Gov’t not opposed to weekly press briefings – Grange
MINISTER of Information, Culture, Youth and Sports Olivia “Babsy” Grange says the government is not opposed to continuing the weekly press briefings at Jamaica House.
However, she said the briefings would not be possible on Mondays, the Cabinet meeting day, because the government would not allow disclosure of important Cabinet decisions prior to bringing them to Parliament.
“I want to talk to the media about a structure which would allow us to table a Ministry Paper, with the Cabinet decisions, in the House on a Tuesday, while allowing the media to pursue those issues with the respective ministers, after it has been tabled,” Grange told the Observer yesterday.
Grange was responding to questions raised about the announcement by Prime Minister Bruce Golding, at a briefing at Jamaica House on Monday, that it was his intention that decisions of the Cabinet be tabled in Parliament prior to be disclosed to the media.
Golding said Monday:
“The final point I want to make is how we intend to handle Cabinet meetings and the reporting of those Cabinet meetings.
“We believe it is important to keep the Jamaican people fully informed. We know that there is a practice in the past administration for weekly post-Cabinet press briefings, and we appreciate that that provides the media with an opportunity to know what transpired out of Cabinet, to raise questions and so on.
“While not wanting, for one moment, to elasticise the media’s access to information, one of the things that we feel strongly about is restoring the supremacy of Parliament, strengthening Parliament and, therefore, we feel that we have a duty before calling press briefings, we have a duty to report the decisions of Cabinet to Parliament.

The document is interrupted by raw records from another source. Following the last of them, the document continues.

DFT results

| Crystal | Space group | System | experimental value | Theory | Remark | Result |
|---|---|---|---|---|---|---|
| HfSn2SSe5 | Cm | free-standing 2D crystal, 1 layer | - | SevenNet-l3i5+D3(BJ) (machine-learned potential) | - | formation energy -0.64 eV per atom |
| TiSi2O6 | C2 | Ga_Ti center, 1 in 4 | - | DFT-PBEsol | - | net spin moment of the cell 1 μB; largest spin moment on one atom 0.114 μB |
| wurtzite InN | P63mc | (11-20) surface, 5.3 Å film | InN (P63mc): electron affinity 5.8 eV (approximate) | revPBE+D3(BJ) | - | electron affinity 4.66 eV |
| 1T-HfSe2 | P-3m1 | sheet, 2 layers | - | PET-OMat-S+D3(BJ) (machine-learned potential) | - | cleavage energy 0.44 J/m² |
| InGaS2 | R3m | sheet, 1 layer | - | revPBE+D3(BJ) | doubtful | ionization potential 6.34 eV |
| rock-salt CdS (001) surface | - | 13.6 Å film | CdS (wurtzite, P63mc): work function 4.4 eV (n-type) | vdW-DF2 | - | work function 5.33 eV |
| MgSn2GeO4 | Pm | - | - | rVV10 | - | lattice constant a 5.939 Å; lattice constant b 3.984 Å; lattice constant c 6.137 Å |
| In2Ga6As5N3 | Pm | - | - | DFT-r2SCAN | - | volume 18.9 Å³ per atom |
| ordered InGa0.5Al0.5O3 | P-6m2 | Zn_Al center, 1 in 4 | - | DFT (LDA) | - | net spin moment of the cell 1 μB; largest spin moment on one atom 0.117 μB |
| BaCl2 | P-62m | (10-10) surface, 13.9 Å film | - | HSE06@PBE | - | ionization potential 7.83 eV |
| Al2NP (11-20) surface | R3m | 6.9 Å film | - | DFT-HSE06 | - | calculated smallest direct gap 2.227 eV |
| Cu2InAl3 | Fmm2 | (110) surface, 6.5 Å film | - | DFT-PBEsol | - | mean distance to the nearest neighbour 2.536 Å; distance between the film's outermost nuclei 5.219 Å; shortest distance between two atoms 2.452 Å |
| β-MoGe2 | I4/mmm | - | - | DFT-PBE | - | formation energy -0.14 eV per atom |
| RuCoNi (11-20) surface | P3m1 | 3.8 Å film | - | vdW-DF-cx | - | density of states within about 0.2 eV of the Fermi level 1.649 states/eV per atom; spin polarisation near the Fermi level -25.23 %; largest spin moment on one atom 1.694 μB |
| NiBr2 | - | Te substituting for Br in a sheet, 1 in 24 | - | DFT-PBEsol | - | net spin moment of the cell 22.99 μB; largest spin moment on one atom 1.357 μB |
| Li5NCl2 (11-20) surface | R-3m | 7.2 Å film | - | DFT-HSE06 | - | calculated smallest direct gap 2.548 eV |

“What we propose to do in the future is that, Cabinet will meet on Monday. We intend on the Tuesday, which will be a normal sitting day for Parliament, to lay a Ministry Paper in Parliament outlining the decisions that were taken by Cabinet the day before, and then use that as a basis on which the media can then approach the relevant ministers, whose portfolios may have been affected, or may have been involved in those decisions, for those ministers to expand and to elaborate as much as possible.
“I do feel that as consummate as are the skills of our minister of information, and as good as any previous minister of information might have been, we do feel that it is more appropriate for the media, and it is more useful we believe, for the media to actually get a chance to speak directly to the minister who is directly involved and who can, therefore, give you a much better response in terms of the policy thinking, the backgrounding and the actual decisions that are made.
“And, I instructed the ministers today that once that Ministry Paper is presented to Parliament, they must make themselves available to the media for such expansion, elucidation, clarification as may be necessary.
“There is something else I want to give a commitment on, and that is to make myself available to the media on a scheduled basis. To sit down and, as I said to the minister of information today, I am prepared to book two hours and to sit with the media once a month.
“I am going to ask her to have discussions with you as to how you think it will be most useful to you. Whether on the record/off the record, strictly on the record, strictly off the record. I will want her to have discussions with you to determine how could it be most useful to you to use that time to have discussions with me in terms of general policy directions, in terms of specific issues that will arise from time to time.
“I am going to ask her to follow up that with you. And to have them scheduled on a regular basis, whether it is the last Thursday in the month, the second Tuesday, whatever. And to shift it only when circumstances require and could not be avoided. And, if so, either to bring it forward or to put it back a few days to accommodate whatever exigencies that may arise.”